Tuesday, 10 January 2017

Scientific American

About a year ago I took out a subscription to Scientific American, a once huge magazine in the world of popular - and not so popular - science. While it is still good and one still picks stuff up from it that one would not otherwise have come across, I had the feeling that its star was waning, that its day was more or less over, taken down, along with so much other printed stuff, by the Internet. Not least, thinking as I type, by the neat animated diagrams which you now get in places like wikipedia, diagrams which can be very instructive and which are not possible on the page. Pictures which really are worth a thousand words.

So when the year was up, I decided that I would not renew. I checked the date on the emailed receipt (turned up in seconds by the search feature in gmail), sat back and waited for a renewal notice.

But instead of a renewal notice, I get a line on my credit card bill telling me that the company to which the magazine has got to run its subscription service has deducted another year's subscription, getting on for £50. Not a huge deal, it had been a points decision not a knock out, but annoying.

So, I contact this company, CDS Global, from somewhere in Iowa, and get the prompt & effusive reply from their computer: 'Thank you for reaching out to the CDS Global Customer Service team. We have received your email and will be in touch to resolve your inquiry soon' - then nothing.

In the meantime, a helpful person in the Epsom HSBC team tells me that it is possible to block these people from taking any more money, if I care to phone up their customer service team.

So, I search out my telephone security number and phone up the number on the back of my credit card. This is about lunch time. A nice voice tells me that they are very busy and I might have to wait more than half an hour to get served.

Try again later that afternoon, same thing.

Try again early the following morning. I then go through a procedure to replace my telephone security number with voice recognition - presence of which is a tribute to computing technology, that you can do such a thing over a noisy telephone line. But having got through that, the nice voice suggests that I try after 0800.

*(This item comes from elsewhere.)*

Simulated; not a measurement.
{"formula": "AgGaGeS4", "space_group": "I-4", "property": "point defect", "of": {"defect": "Ga on Ag's site"}, "method": {"name": "r²SCAN supercell at one k-point, searched from several starting structures in PBEsol, corrected for its size, and set against HSE06's band edges", "program": "VASP 6.6.1, with our DFT code for the band edges and the permittivity, and pydefect 0.10.1 for the correction"}, "notes": ["Charges from +2 to 0 were calculated, in a supercell of 56 atoms whose images lie 11.5 Å apart. There, at one mean-value k-point, away from Γ, VASP relaxed eleven defect structures with PBEsol, and then, with r²SCAN, the best at each charge that the defect held. A relaxation stops, often at its first step in the second functional, once it is predicted to gain under 4 meV more in the first or 8 meV in the second, and that gain is counted. One that runs out of steps may have up to 50 meV left. The size correction (after Kumagai and Oba) uses a static permittivity of 8.4 to 8.8 by axis.", "The remaining notes are on the crystal's structure and ground state.", "r²SCAN puts Cu's and Ag's filled d levels too high, so such a compound's gap is typically 0.6 to 1.1 eV too narrow, and can close."], "caution": "Some of these results are doubtful; see the notes after them.", "values": {"host_band_gap_eV": 3.07, "stable_charges": [2, 1, 0], "further_charges_may_be_stable": true, "transition_levels": [{"charges": "+2/+1", "above_valence_band_eV": 1.7, "below_conduction_band_eV": 1.37}, {"charges": "+1/0", "above_valence_band_eV": 1.8, "below_conduction_band_eV": 1.27}], "formation_energy_with_fermi_level_at_valence_band_top_eV": {"+2": -1.45, "+1": 0.25, "0": 2.05}, "formation_energy_with_fermi_level_in_mid_gap_eV": 1.62, "growth_for_these_energies": {"favours_the_defect": "most", "chemical_potentials_from_elements_at_0_K_eV": {"Ga": -1.13, "Ag": -0.2}, "in_equilibrium_with": ["elemental Ge", "solid GeS₂ from the Materials Project", "solid Ga₂S₃ from the Materials Project"]}, "opposite_growth": {"chemical_potentials_from_elements_at_0_K_eV": {"Ga": -2.25, "Ag": -0.28}, "in_equilibrium_with": ["elemental S", "solid Ag₂GeS₃ from the Materials Project"], "adds_to_formation_energy_eV": 1.05}, "unpaired_electrons": {"+2": 0, "+1": 1, "0": 0}, "capture_of_a_carrier": {"charge_before": 1, "captures": "hole", "zero_phonon_line_eV": 1.7, "relaxation_energy_eV": 0.75, "mean_phonon_energy_meV": 29, "huang_rhys_factor": 25.9, "classical_barrier_to_nonradiative_capture_eV": 0.3, "emission_peak_if_radiative_eV": 0.95, "emission_width_at_300_K_eV": 0.49}}, "structure": {"cell": {"a": 5.737, "c": 9.675}, "sites": [["Ag", "2a", 0, 0, 0], ["Ga", "2b", 0, 0, 0.5], ["Ge", "2c", 0, 0.5, 0.25], ["S", "8g", 0.2187, 0.2435, 0.3646]], "relaxed_in": "r²SCAN", "starting_structure": "a calculated one from the Alexandria database"}, "ground_state": {"method": "r²SCAN", "program": "our DFT code", "energy_above_hull_meV_per_atom": 0, "magnetic_order": "none"}, "notes_on_the_results": {"notes": ["Aligned by the mean electrostatic potential, HSE06's valence-band top lies 0.52 eV below r²SCAN's, and its conduction-band bottom 0.22 eV above r²SCAN's, whose gap is 2.33 eV with the supercell's settings. Unless it is said below, a deep level stays put while those edges move, so its depth changes by that edge's shift.", "At a charge of +2, it has 4 S at 2.35 Å, where Ag had 4 S at 2.55 Å. At a charge of +1, with one unpaired electron and 39% of the atoms' spin on one Ga, it has 4 S at 2.55 Å, where Ag had 4 S at 2.55 Å. At a charge of 0, it has 4 S at 2.65 to 2.82 Å, where Ag had 4 S at 2.55 Å, and lies 0.6 Å off the site.", "At a charge of +1 the defect can capture a hole from the valence-band top, which frees 1.70 eV. The atoms then move, by 3.8 amu^½ Å in mass-weighted distance, and give 0.75 eV to phonons, so the emission peaks at 0.95 eV. Of that relaxation, 0.06 eV is the correction for the cell's size, mostly for the ions' polarisation beyond it. The motion and its forces are only those within the cell. By the forces that set off that motion, the phonons' mean energy is 29 meV, and so the Huang–Rhys factor is 26. That makes the band 0.35 eV wide at half its height in the cold, and 0.49 eV at 300 K. The two states' parabolas cross 0.30 eV up, which is the classical barrier to capture without light. Any error in HSE06's gap passes into these energies. Stiff modes rule the phonons' mean energy, so the Huang–Rhys factor is a lower bound. In our tests in GaN, this method's emission peaks were 0.15 to 0.9 eV too low.", "No run was made at a negative charge, since the search stops where PBEsol shows no level of the defect's own for more electrons, so such a state isn't ruled out.", "With the Fermi level less than 0.72 eV above the valence-band top its energy is below zero, so it would form until it had pushed the Fermi level back.", "The charge +1 is stable by only 0.05 eV, which is within this method's error, so it may not be stable at all. Only the nearest neighbours are listed, so longer bonds may be left out. HSE06 often makes so wide a gap too narrow, by a few tenths of an eV or, in the widest, by over 2 eV, so levels may lie further from one edge or both than is given, and one just inside the true gap may be missed. The edges' error also passes into the formation energies of charged states, and of those with a shallow or localised carrier.", "The remaining notes are on the crystal's structure and ground state.", "Learned potentials relaxed some other structures of this formula and put them higher, and DFT didn't calculate them, so one may still be lower."], "on_the_method": {"known_error": "This sort of defect wasn't checked systematically, but donors' levels deeper than 0.1 eV were 0.4 eV from measured ones on average, and anion vacancies' 0.6 eV; formation energies were 0.5 eV off for Schottky and Frenkel pairs, nearly all in halides, and a like calculation of neutral oxygen vacancies was 0.8 eV off."}}, "run_times": {"this_property": ["Our DFT code, r²SCAN single point (7 atoms, 4×4×4 k-mesh): 5 s on 4 vCPUs (AMD EPYC).", "Our DFT code, HSE06 single point with band energies (7 atoms, 4×4×4 k-mesh, bands at 3 k-points): 47 s on 16 vCPUs (AMD EPYC).", "Our DFT code, r²SCAN single point with band energies (7 atoms, 5×5×5 k-mesh, bands at 4 k-points): 8 s on 4 vCPUs (AMD EPYC).", "Our DFT code, r²SCAN DFPT Γ-point phonons, permittivity and Born charges with their ground state (7 atoms, 5×5×5 k-mesh, further k-points of its own for the field's response): 24 s on 16 vCPUs (AMD EPYC).", "pydefect, finite-size charge corrections, 10 runs: 2 to 3 s each on 4 vCPUs (Intel Xeon), summing to 26 s.", "Its runs, timed or not, include those on the perfect crystal, and any on an element, but not those behind its hull of competing phases."]}}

And so, at 0808 on the second day, I get through to a helpful person somewhere in India. After some palaver, she puts me through to another helpful person, possibly somewhere else in India. And I now think that CDS Global will not be able to take any more money from me.

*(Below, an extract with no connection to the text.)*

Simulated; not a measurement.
{"formula": "YTiO3", "space_group": "Pnma", "property": "relaxed structure and ground state", "method": {"name": "PBE", "program": "dft", "in_general": "The crystal is relaxed with density functional theory in a plane-wave PAW code, using PBE, a GGA functional, with spin. DFT starts from a learned potential's guess (PET-MAD or PET-OMat) where that lies near the starting structure, and from the starting structure too where the guess goes far. A few collinear magnetic orders are tried wherever a moment survives, and the relaxation keeps the starting symmetry unless such an order lowers it. All this is at 0 K, for perfectly ordered crystals, without zero-point energy, spin–orbit coupling, a Hubbard U or long-range dispersion forces.", "caveats": ["The ground state's runs didn't search the filling of the open d or f shell, so a state of lower energy, perhaps with a gap, may have been missed."]}, "values": {"volume_Å3_per_atom": 11.68, "density_g_per_cm3": 5.26, "formation_energy_eV_per_atom": -3.202, "band_gap_eV": 0.0, "magnetic_order": "ferromagnetic", "net_spin_moment_μB_per_formula_unit": 1.0, "largest_atomic_spin_moment_μB": 0.63}, "structure": {"cell": {"a": 5.703, "b": 7.681, "c": 5.331}, "sites": [["Y", "4c", 0.0716, 0.25, 0.4778], ["Ti", "4a", 0, 0, 0], ["O", "4c", 0.4537, 0.25, 0.6217], ["O", "8d", 0.1976, 0.5582, 0.6904]], "relaxed_in": "PBE", "starting_structure": "a measured one from the Crystallography Open Database", "before_relaxation": {"space_group": "Pnma", "cell": {"a": 5.689, "b": 7.609, "c": 5.335}, "sites": [["Y", "4c", 0.0734, 0.25, 0.4789], ["Ti", "4a", 0, 0, 0], ["O", "4c", 0.4575, 0.25, 0.6209], ["O", "8d", 0.1906, 0.5582, 0.6903]]}}, "measured": ["Measured at 293 K: a = 5.689 Å, b = 7.609 Å and c = 5.335 Å (Hester et al., Acta Crystallographica B, 1997; COD 2101923). The relaxed volume is 1.1% larger. In the measured cell, the relaxed fractional coordinates put every atom within 0.04 Å of its measured place."], "notes_on_the_results": {"notes": ["Relaxed YTiO₃: space group Pnma, 20 atoms in the primitive cell, 11.68 Å³ per atom, 5.26 g/cm³", "Neighbours: Y has 8 O at 2.24 to 2.72 Å [1 more O at 3.27 Å]. Ti has 6 O (2 at 2.04 and 4 at 2.05 Å) [TiO₆ octahedron, angles 87 to 93°]. O1 has 2 Ti at 2.04 Å and 2 Y at 2.24 and 2.31 Å. O2 has 2 Ti at 2.05 Å (145° apart) and 3 Y (1 at 2.31, 1 at 2.50 and 1 at 2.72 Å). The shortest Y–Ti distance is 3.11 Å, Y–Y 3.75 Å and Ti–Ti 3.84 Å.", "Formation energy: −3.202 eV per atom, from hcp Y (space group P6_3/mmc), hcp Ti (space group P6_3/mmc) and O₂ molecules.", "Magnetism: ferromagnetic, with a net moment of 1.00 μB per formula unit (μ₀M = 0.200 T). The pairs that O bridges at over 140° are Ti–O–Ti at 3.90 Å (145°). The moments within atomic spheres, whose radii are about 0.4 of each atom's shortest bond and so grow with it, are Ti 0.63 μB.", "This is the lowest state found from 18 collinear starts. On the structure relaxed from parallel spins, rougher runs with fewer k-points give the states these energies in meV per Ti, by the share of Ti–Ti pairs that are opposed: parallel, 0; half at 3.84 Å, none at 3.90 Å and none at 5.33 Å, +5.9; all at 3.84 Å, none at 3.90 Å and none at 5.33 Å, +15.1; none at 3.84 Å, 1/4 at 3.90 Å and half at 5.33 Å, +15.3; none at 3.84 Å, all at 3.90 Å and none at 5.33 Å (0.3 μB on Ti), +68. With each relaxed and with the full k-points, the best other state of short period lies 14.0 meV per Ti higher. An order that turns over less often, as with two layers up and two down, or unevenly, as with one spin in four, lies closer to parallel spins, at +5.8 meV per Ti with the full k-points, but isn't counted as the best other state. The list leaves out further states, from +30 up.", "Band gap (PBE): none, as the valence and conduction bands overlap, by at least 0.34 eV. The density of states at the Fermi level, averaged over about 0.1 eV, is 0.28 per eV per atom. Its spin polarisation is 100%, in favour of the majority spin. It is a half-metal: the minority spin has a gap of 3.91 eV, with the Fermi level 3.75 eV above the gap's lower edge."]}, "run_times": {"this_calculation": ["PBE single point, 12 runs: from 5 s (20 atoms, 90 k-points, light settings) to 54 s (40 atoms, 36 k-points, spin-polarised, light settings) on 4 vCPUs (AMD EPYC), summing to 4.2 min.", "PBE single point, 14 runs (spin-polarised): from 7 s (40 atoms, 36 k-points, light settings) to 1.9 min (40 atoms, 196 k-points) on 16 vCPUs, summing to 6.1 min.", "PBE relaxation, 4 runs (spin-polarised): from 42 s (20 atoms, 180 k-points, 5 steps) to 5.1 min (40 atoms, 96 k-points, 9 steps) on 16 vCPUs, summing to 9.1 min.", "PBE single point with band energies, 3 runs (20 atoms, 392 k-points, spin-polarised): from 20 s (bands at 21 k-points) to 70 s (bands at 180 k-points) on 16 vCPUs, summing to 2.0 min.", "Together these used 4.9 vCPU-hours."]}}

Not entirely sure, because the blocking seems to depend on executing what amounts to an SQL query on the proposed transaction, a query which looks for likely dates and amounts but which does not seem to rely on some reference number identifying the outfit which is trying to take money off me. I shall try to remember to keep an eye out next year. And hope that my scanning of my credit card bills is not too cursory. Another angle is that proper debits which match might get blocked as well; the false positive of the banking world.

In the meantime, I shall endeavour to get value out of my unwanted subscription.

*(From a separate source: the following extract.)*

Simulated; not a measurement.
{"formula": "CuAl2O4", "space_group": "Fd-3m", "property": "relaxed structure and ground state", "method": {"name": "AM05", "program": "VASP 6.6.1", "in_general": "The crystal is relaxed with density functional theory in VASP, a plane-wave PAW code, using AM05, a GGA functional, with spin. DFT starts from a learned potential's guess (PET-MAD or PET-OMat) where that lies near the starting structure, and from the starting structure too where the guess goes far. A few collinear magnetic orders are tried wherever a moment survives, and the relaxation keeps the starting symmetry unless such an order lowers it. All this is at 0 K, for perfectly ordered crystals, without zero-point energy, spin–orbit coupling, a Hubbard U or long-range dispersion forces. VASP gives the energies, forces and stresses, and our own optimiser moves the atoms and the cell, with the stress corrected for the finite cutoff.", "caveats": ["The ground state's runs didn't search the filling of the open d or f shell, so a state of lower energy, perhaps with a gap, may have been missed.", "It is calculated as a normal spinel, with all the Cu on the tetrahedral sites. Real samples are partly inverted."]}, "structure": {"origin_choice": 2, "cell": {"a": 8.088}, "sites": [["Cu", "8a", 0.125, 0.125, 0.125], ["Al", "16d", 0.5, 0.5, 0.5], ["O", "32e", 0.2642, 0.2642, 0.2642]], "relaxed_in": "AM05", "starting_structure": "a calculated one from the Materials Project", "before_relaxation": {"space_group": "Fd-3m", "origin_choice": 2, "cell": {"a": 8.062}, "sites": [["Cu", "8a", 0.125, 0.125, 0.125], ["Al", "16d", 0.5, 0.5, 0.5], ["O", "32e", 0.2645, 0.2645, 0.2645]]}}, "values": {"volume_Å3_per_atom": 9.45, "density_g_per_cm3": 4.56, "band_gap_eV": 0.0, "magnetic_order": "ferromagnetic", "net_spin_moment_μB_per_formula_unit": 1.0, "largest_atomic_spin_moment_μB": 0.62}, "notes_on_the_results": {"notes": ["Relaxed CuAl₂O₄: space group Fd-3m, 14 atoms in the primitive cell, 9.45 Å³ per atom, 4.56 g/cm³", "Neighbours: Cu has 4 O at 1.95 Å [CuO₄ tetrahedron]. Al has 6 O at 1.91 Å [AlO₆ octahedron, angles 83 to 97°]. O has 3 Al at 1.91 Å and 1 Cu at 1.95 Å. The shortest Al–Al distance is 2.86 Å, Cu–Al 3.35 Å and Cu–Cu 3.50 Å.", "Elemental O couldn't be calculated in AM05, so there is no formation energy.", "Magnetism: ferromagnetic, with a net moment of 1.00 μB per formula unit (μ₀M = 0.176 T). The moments within atomic spheres, whose radii are about 0.4 of each atom's shortest bond and so grow with it, are Cu 0.62, O 0.08 μB.", "This is the lowest state found from 15 collinear starts. On the structure relaxed from parallel spins, rougher runs with fewer k-points give the states these energies in meV per Cu, by the share of Cu–Cu pairs that are opposed: parallel, 0; all at 3.50 Å and all at 6.71 Å, +14.4; 1/4 at 3.50 Å and 7/12 at 6.71 Å, +27; 1/4 at 3.50 Å and 3/4 at 6.71 Å, +31. With the full k-points, and relaxed only where that promised a gain, the best other state lies 17.2 meV per Cu higher. The list leaves out further states, from +38 up.", "Band gap (AM05): none, so it is a metal. The density of states at the Fermi level, averaged over about 0.1 eV, is 0.71 per eV per atom. Its spin polarisation is 100%, in favour of the minority spin. It is a half-metal: the majority spin has a gap of 3.67 eV, with the Fermi level 0.16 eV above the gap's lower edge."]}, "run_times": {"this_calculation": ["VASP, AM05 single point, 16 runs (14 atoms): from 16 s (5×5×5 k-mesh, light settings) to 93 s (7×7×7 k-mesh, spin-polarised) on 16 vCPUs, summing to 9.9 min.", "VASP, AM05 single point, 4 runs (spin-polarised, light settings): from 83 s (28 atoms, 64 k-points) to 4.5 min (56 atoms, 32 k-points) on 32 vCPUs (Intel Xeon), summing to 8.8 min.", "The learned potential PET-OMat, finite-difference Hessian to precondition DFT's relaxation (14 atoms): 11 s on 4 vCPUs (AMD EPYC).", "VASP, AM05 relaxation (14 atoms, 6×6×6 k-mesh, spin-polarised, 3 steps): 1.7 min on 16 vCPUs (AMD EPYC).", "VASP, AM05 single point with band energies (14 atoms, 7×7×7 k-mesh, bands at 56 k-points, spin-polarised): 2.6 min on 16 vCPUs (AMD EPYC).", "Together these used 8.5 vCPU-hours."]}}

From all of which, I suppose the lesson is that the arrangement whereby companies from which one is buying things can take monies from one's bank account, the direct debit, is very convenient - but it comes at a price.

PS: very pleased to have got rid of the telephone security number. I don't have to remember where I keep my voice or worry about someone else pinching it. Although I suppose that this last will come. Clever chaps these gangsters from the Balkans and other parts east.